Just kidding! I love you guys so much and miss all of you. I hope you know that you are in my prayers and I pray for your welfare everyday. I reread my last letter and I would like to formally apologize to everyone. I sounded like a spoiled American (which is probably true) and I did not give my experience here justice. My first week was very rough due to many factors, but the main reason came from my inability to be humble and appreciate what I have been given. I´m sleeping much better now, I love the food (still shy of the desserts :] ) I am best friends with one of my teachers, and I have two wonderful companions. I have found that trying to change the behaviors of my ´´investigators`` I have actually begun to change my own. As I have truly studied as I have never before, I find myself applying what I learn to my own life and love the difference it has made. I am not saying that I am a changed man, I am merely in the process of trying to change.
This week has been full of new experiences. We had the opportunity to teach a family of five who were all members pretending to be investigators. They offered us invisble coffee and so we had to discuss why we didn´t want any and about the word of wisdom. I forgot what ´wisdom´ is in portuguese and the little girl filled it in for me (sabedoria). It was really funny because the parents had to silence her and pretended that they didn't know what she was talking about and had never heard about it before.
I got to try Acai berry juice for the first time this week and it is delicious. I cant wait to try the ice cream today. We went to the temple this morning and I was filled with a desire to see and serve, whatever that means. I really want to get out in the field, but I also know that I am not ready.
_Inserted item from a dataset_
# Neural-network predictions for known or invented materials (not first-principles results)

According to ML-r2SCAN meta-GGA, 86.4SiO2·10.8La2O3·2.8Al2O3 glass (remark: a learned potential made the glass) has an estimated electronic band gap taking tail states into account of 4.49 eV. At the ML-r2SCAN meta-GGA level, Si0.59Al0.41O1.283N0.341 glass (remark: a learned potential made the glass) shows an estimated electronic band gap taking tail states into account of 3.77 eV. At the ML-r2SCAN meta-GGA level, 39.8La2O3·37.2Al2O3·23SiO2 glass (remark: a learned potential made the glass) shows an estimated electronic band gap taking tail states into account of 4.22 eV. At the ML-HSE06 hybrid DFT level, Ga7Ge23Se70 glass (remark: a learned potential made the glass) shows an estimated E_g excluding tail states of 2.24 eV. According to ML-r2SCAN meta-GGA, amorphous Si56Al44 oxide (remark: a learned potential made the glass) has an estimated electronic band gap taking tail states into account of 4.63 eV. At the ML-r2SCAN meta-GGA level, 48Al2O3·39Ga2O3·13Ta2O5 glass (remark: a learned potential made the glass) shows an estimated electronic band gap taking tail states into account of 3.81 eV. According to ML-r2SCAN meta-GGA, 47.1Al2O3·52.9SiO2 glass (remark: a learned potential made the glass) has an estimated electronic band gap taking tail states into account of 4.42 eV. According to ML-r2SCAN+D3, amorphous Al24Ge17S59 (remark: a learned potential made the glass) has an estimated E_g excluding tail states of 2.45 eV. According to ML-r2SCAN meta-GGA, amorphous Si68Al26Sc6 oxynitride with 20% N (remark: a learned potential made the glass) has an estimated electronic band gap taking tail states into account of 3.45 eV. At the ML-r2SCAN+D3 level, Ge9Sb37S54 glass (remark: a learned potential made the glass) shows an estimated E_g excluding tail states of 1.72 eV. At the ML-HSE06 hybrid DFT level, amorphous Si64Sr30Ti6 oxide (remark: a learned potential made the glass) shows an estimated electronic band gap taking tail states into account of 4.75 eV. At the ML-r2SCAN+D3 level, Ge24Si26As8Te31S11 glass (remark: a learned potential made the glass) shows an estimated E_g excluding tail states of 1.25 eV. At the ML-r2SCAN+D3 level, amorphous Ge9As10Te64Se17 (remark: a learned potential made the glass) shows an estimated E_g excluding tail states of 1.04 eV. According to ML-r2SCAN meta-GGA, amorphous As68Ta23La9 oxide (remark: a learned potential made the glass) has an estimated electronic band gap taking tail states into account of 3.47 eV. At the ML-HSE06 hybrid DFT level, Si0.85Y0.15O1.128N0.531 glass (remark: a learned potential made the glass) shows an estimated electronic band gap taking tail states into account of 4.59 eV. At the ML-HSE06 hybrid DFT level, Mg0.54Si0.46O0.792N0.445 glass (remark: a learned potential made the glass) shows an estimated electronic band gap taking tail states into account of 4.00 eV.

Neural-network predictions (not calculations).

When the (101) face of NaY2AgS4 [Imma] (from the bulk band edges) is calculated with ML-hybrid DFT (HSE06), the ionization potential is 5.32 eV. When Ca2La2O5 [P-3] is calculated with ML-DFT (r2SCAN), the mean electron effective mass is 1.44 electron masses.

My companions names are Elder Knudson and Elder Nielson. Elder Knudson wants to be an engineer, loves sports, and is one of a small group that has someone waiting for him back at home. Elder Nielson loves to draw and is teaching me as well. He once won a dorm wide Super Smash Bros competition. They both were in Provo for four weeks before coming here. They seem to be doing what I was doign my first week and searching for all the possible faults here. I have learned that comparison does nothing except show inadequacies and doesn't ever bring true joy. The only person I now try to compare myself to is the savior and each time I do I find myself lacking no matter how I progress. But I will keep progressing and keep reachign for the unreachable. C S Lewis once said (prepare for me to butcher this quote) ´´The proud dont find pleasure in having something. They only find pleasure in having more than someone else.´´ Feel free to edit! I now know why Bishop Keller was so worried about my lack of humility. I could not understand why he thought I was so proud. I did not feel as if I boasted or bragged or walked with a swagger, although I very well may have doen those things. The problem was in the fact that I honestly would look at my talents and gifts and would think that they were so much greater than those around me. And because of this I gave off an air of unearned superiority. But as I see my fellow missionaries struggle and excel and read about Jesus Christ, I realize how wrong I was.
Please look in to MissionTies. I can scan letters home instead of the month long back and forth. Could you maybe email Elder Duffy for my districts addresses again because I think I lost the sheet they gave me. I am out of time and I can´t wait for your responses. I am goign to try to send out more personal letters, but I really am rushed for time all the time.